I’ll spare everyone the gory details of how my wife and I came to live in Fayetteville, NC. (At least for now!) We arrived here in April of 1998 and on May 22,1998, I started a new job at a manufacturing company in the small town of St. Pauls, NC.
This company traced its lineage back some 95 years to a blacksmith shop in Brooklyn, NY. Many employees had been there thirty years or more, and, being a profitable company there were many nice benefits doled in terms of bonuses, 401k payments, sick time, etc.
I was coming on board right on the heels of the plant being sold to a major corporation. The president of 35 years was now out of the picture but the benefits package and old-school employees were still intact.

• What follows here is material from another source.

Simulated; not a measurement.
{"formula": "InPS4", "space_group": "I-4", "property": "point defect", "of": {"defect": "F on S's site"}, "method": {"name": "HSE06 supercell at one k-point, with the atoms held where r²SCAN left them after a search in PBEsol, and corrected for its size", "program": "VASP 6.6.1, with our DFT code for the band gap and the permittivities, and pydefect 0.10.1 for the correction", "known_error": "Twenty donors' levels were 0.13 eV from measured ones on average, but the eight deeper than 0.1 eV were 0.3 off and the worst 1.2."}, "notes": ["Charges from +1 to −1 were calculated, in a supercell of 48 atoms whose images lie 11.5 Å apart. There, at one mean-value k-point, away from Γ, VASP relaxed ten defect structures with PBEsol, and then, with r²SCAN, the best at each charge that the defect held. A relaxation stops, often at its first step in the second functional, once it is predicted to gain under 4 meV more in the first or 8 meV in the second, and that gain is counted. One that runs out of steps may have up to 50 meV left. The size correction (after Kumagai and Oba) uses a static permittivity of 7.6 to 10.1 by axis.", "Only the nearest neighbours are listed, so longer bonds may be left out.", "The remaining notes are on the crystal's structure and ground state.", "The gap in r²SCAN is typically 20 to 30% too narrow, by our tests."], "caution": "Some of these results are doubtful; see the notes after them.", "structure": {"cell": {"a": 5.757, "c": 9.043}, "sites": [["In", "2a", 0, 0, 0], ["P", "2c", 0, 0.5, 0.25], ["S", "8g", 0.1953, 0.2688, 0.3693]], "relaxed_in": "r²SCAN", "starting_structure": "a measured one from the Crystallography Open Database"}, "values": {"host_band_gap_eV": 3.5, "stable_charges": [1, -1], "transition_levels": [{"charges": "+1/-1", "above_valence_band_eV": 2.16, "below_conduction_band_eV": 1.34}]}, "ground_state": {"method": "r²SCAN", "program": "our DFT code", "energy_above_hull_meV_per_atom": 0, "magnetic_order": "none"}, "notes_on_the_results": {"notes": ["VASP then ran HSE06 on three of the defect's structures and on the perfect cell, with the atoms held. Those are the states that were stable in r²SCAN or might become so, and the hybrid hasn't tested any other charge. The valence-band top is the perfect cell's highest level, moved by r²SCAN's step from its k-point to the true top, and the gap of 3.5 eV is HSE06's by our DFT code.", "As the Fermi level rises through the gap, the defect's charge goes from +1 to −1. (+1/−1) lies 2.16 eV above the valence-band top and 1.34 eV below the conduction-band bottom. It takes more than one electron at once (negative U), and there the charge 0 lies 0.37 eV higher.", "Counting from the valence-band top, the study from r²SCAN's energies, in the same gap, has (+1/−1) at 2.06 eV.", "At a charge of +1, it has 1 P at 1.60 Å, where S had 1 P at 2.05 Å and 1 In at 2.50 Å (of which 1 In is now 3.74 Å away), and lies 0.6 Å off the site, and one In atom has moved 1.2 Å away from the defect's site. At a charge of −1, it has 1 In at 1.98 Å, where S had 1 P at 2.05 Å and 1 In at 2.50 Å (of which 1 P is now 2.87 Å away), and lies 1.2 Å off the site.", "HSE06 often makes so wide a gap too narrow, by a few tenths of an eV or, in the widest, by over 2 eV, so levels may lie further from one edge or both than is given, and one just inside the true gap may be missed.", "The remaining notes are on the crystal's structure and ground state.", "Learned potentials relaxed some other structures of this formula and put them higher, and DFT didn't calculate them, so one may still be lower."]}, "run_times": {"this_property": ["Our DFT code, r²SCAN single point (6 atoms, 4×4×4 k-mesh): 6 s on 4 vCPUs (AMD EPYC).", "Our DFT code, HSE06 single point with band energies (6 atoms, 4×4×4 k-mesh, bands at 1 k-point): 15 s on 16 vCPUs (AMD EPYC).", "Our DFT code, r²SCAN single point with band energies (6 atoms, 5×5×5 k-mesh, bands at 4 k-points): 7 s on 4 vCPUs (AMD EPYC).", "Our DFT code, r²SCAN DFPT Γ-point phonons, permittivity and Born charges with their ground state (6 atoms, 5×5×5 k-mesh, further k-points of its own for the field's response): 17 s on 16 vCPUs (AMD EPYC).", "pydefect, finite-size charge corrections, 11 runs: 2 s each on 4 vCPUs (AMD EPYC), summing to 22 s.", "Its runs, timed or not, include those on the perfect crystal, and the semilocal search for the defect's structures."]}}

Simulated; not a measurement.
{"formula": "TaRu5", "space_group": "Cmmm", "property": "relaxed structure and formation energy", "method": {"name": "r²SCAN", "program": "dft", "known_error": "On alloys and other crystals with few anions or none in our tests, it missed measured formation enthalpies by 0.05 eV per atom and volumes by 1.5% on average. Its competing phases and elements may have used any of our builds. Put on one zero, their energies agreed within 0.13 meV per atom in nine of ten, but about one magnetic run in fifty ended in another state."}, "notes": ["A learned potential took the relaxation's first steps, and DFT finished it. No distortion of lower symmetry was looked for, except any that an order of spins or orbitals brings, so the crystal may be unstable against one.", "The values with spin–orbit coupling rest on a further run, with no atom moved. All the others leave it out.", "The hull is built from a list of measured and predicted phases of these elements, in the same method. Most of those were relaxed by a learned potential and then loosely by DFT, which in a few left the potential's cell as it was.", "In our tests the cohesive energies of 22 transition metals missed by 0.4 eV per atom on average, and a compound carries its elements' errors in proportion.", "The states at the Fermi level are averaged over about 0.1 eV.", "A label such as Ru1 counts that element's sites, in the structure's order.", "The formation energy is relative to bcc Ta and hcp Ru."], "caution": "Some of these results are doubtful; see the notes after them.", "values": {"formation_energy_eV_per_atom": -0.097, "energy_above_hull_meV_per_atom": 82, "cohesive_energy_eV_per_atom": 6.67, "band_gap_eV": 0.0, "states_at_fermi_level_per_eV_per_atom": 0.92, "unenhanced_sommerfeld_coefficient_mJ_per_K2_per_mol_of_atoms": 2.17, "density_g_per_cm3": 13.32, "volume_Å3_per_atom": 14.26, "magnetic_order": "none", "formation_energy_with_spin_orbit_eV_per_atom": -0.1, "band_gap_with_spin_orbit_eV": 0.0, "states_at_fermi_level_with_spin_orbit_per_eV_per_atom": 0.92, "dimensions_of_bonding": 3, "is_polar": false, "nearest_neighbours_Å": {"Ru–Ru": 2.6, "Ta–Ru": 2.7}, "neighbours": {"Ta": "12 Ru (4 at 2.70, 4 at 2.78 and 4 at 2.81 Å) [cuboctahedron]", "Ru1": "4 Ta at 2.70 Å and 8 Ru (4 at 2.79 and 4 at 2.80 Å) [cuboctahedron]", "Ru2": "10 Ru at 2.60 to 2.80 Å and 2 Ta at 2.81 Å [cuboctahedron]", "Ru3": "10 Ru at 2.61 to 2.79 Å and 2 Ta at 2.78 Å [cuboctahedron]"}, "shortest_distances_of_other_pairs_Å": {"Ta–Ta": 3.81}, "lowest_mixture_of_other_formulas": [{"formula": "Ru", "share_of_atoms": 0.556}, {"formula": "Ta3Ru5", "space_group": "Pbam", "share_of_atoms": 0.444, "formation_energy_eV_per_atom": -0.401, "structure_is_by_analogy": true}], "energy_above_that_mixture_meV_per_atom": 82}, "structure": {"cell": {"a": 3.827, "b": 11.747, "c": 3.807}, "sites": [["Ta", "2a", 0, 0, 0], ["Ru", "2c", 0.5, 0, 0.5], ["Ru", "4i", 0, 0.3251, 0], ["Ru", "4j", 0, 0.173, 0.5]], "relaxed_in": "r²SCAN", "before_relaxation": {"source": "a calculated one from the Alexandria database", "space_group": "Cmmm", "cell": {"a": 3.851, "b": 11.856, "c": 3.841}, "sites": [["Ta", "2a", 0, 0, 0], ["Ru", "2c", 0.5, 0, 0.5], ["Ru", "4i", 0, 0.326, 0], ["Ru", "4j", 0, 0.1722, 0.5]]}}, "notes_on_the_results": {"notes": ["Another structure of this formula, one from Alexandria in space group P-62m, lies 7 meV per atom below the crystal. That structure has a formation energy of −0.104 eV per atom and 14.2 Å³ per atom, and is listed with 6 atoms in its primitive cell. On its own mesh of k-points, that structure's gap is zero in r²SCAN.", "No lower state came from starting with parallel or opposed spins."]}, "run_times": {"relaxation_and_ground_state": ["The learned potential PET-MAD, first guess at the structure, which DFT may not use (6 atoms): 9 s on 4 vCPUs (AMD EPYC).", "r²SCAN single point, 21 runs: from 9 s (6 atoms, 378 k-points, light settings) to 41 s (12 atoms, 200 k-points, spin-polarised, light settings) on 4 vCPUs (Intel Xeon), summing to 6.8 min.", "r²SCAN relaxation (6 atoms, 480 k-points, 6 steps): 26 s on 4 vCPUs (Intel Xeon).", "r²SCAN single point with band energies (6 atoms, 540 k-points, bands at 375 k-points): 7 s on 16 vCPUs (Intel Xeon).", "r²SCAN single point with density of states (6 atoms, 256 k-points, 2,048-point k-mesh for the density of states): 22 s on 4 vCPUs (Intel Xeon).", "r²SCAN+SOC single point with density of states (6 atoms, 256 k-points, 2,048-point k-mesh for the density of states): 34 s on 16 vCPUs (Intel Xeon).", "Together these used 42 vCPU-minutes."]}}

A couple years into my tenure there, the plant was sold a second time to yet another major corporation. To make a long story short, in my seven years at the plant, there were seven Plant Managers through the revolving door on the corner office. The previously generous employee benefit package was winnowed down to the point where sick time was rescinded and employees were receiving attendance demerits for staying home when ill! (I will mention here that two employees actually dropped dead in-house than dare to take time off to go to the doctor or find out the source of their searing chest pains.)
The thing that really hit me was that my department manager went out for an operation in early 2003 and never came back. Something went terribly wrong and he ended up on permanent disability. I watched as my office went from housing four people down to one, i.e., me. I actually came to work for ten months without a direct supervisor!
One day, the current Plant Manager decided to stuff me into another department. It wasn’t a good fit, but since there really was nothing left of my department, well something had to be done, I suppose.
I could glimpse the grim reaper of downsizing hovering over my shoulder if I turned around quickly enough. In a panic, I started looking for a new job – any job – before this one completely dried up. (I should mention that I hadn’t received an annual employee evaluation for three years. This was surely a bad sign!)
Well, I didn’t outwit the reaper. On March 24, 2005 I was shown the door.
Regrouping with my wife, I suggested maybe this was really a blessing! Surely, I reasoned, this was a sign that it was time to move back north! Our new infant daughter could grow up around friends and family and we could happily shovel snow the rest of our days.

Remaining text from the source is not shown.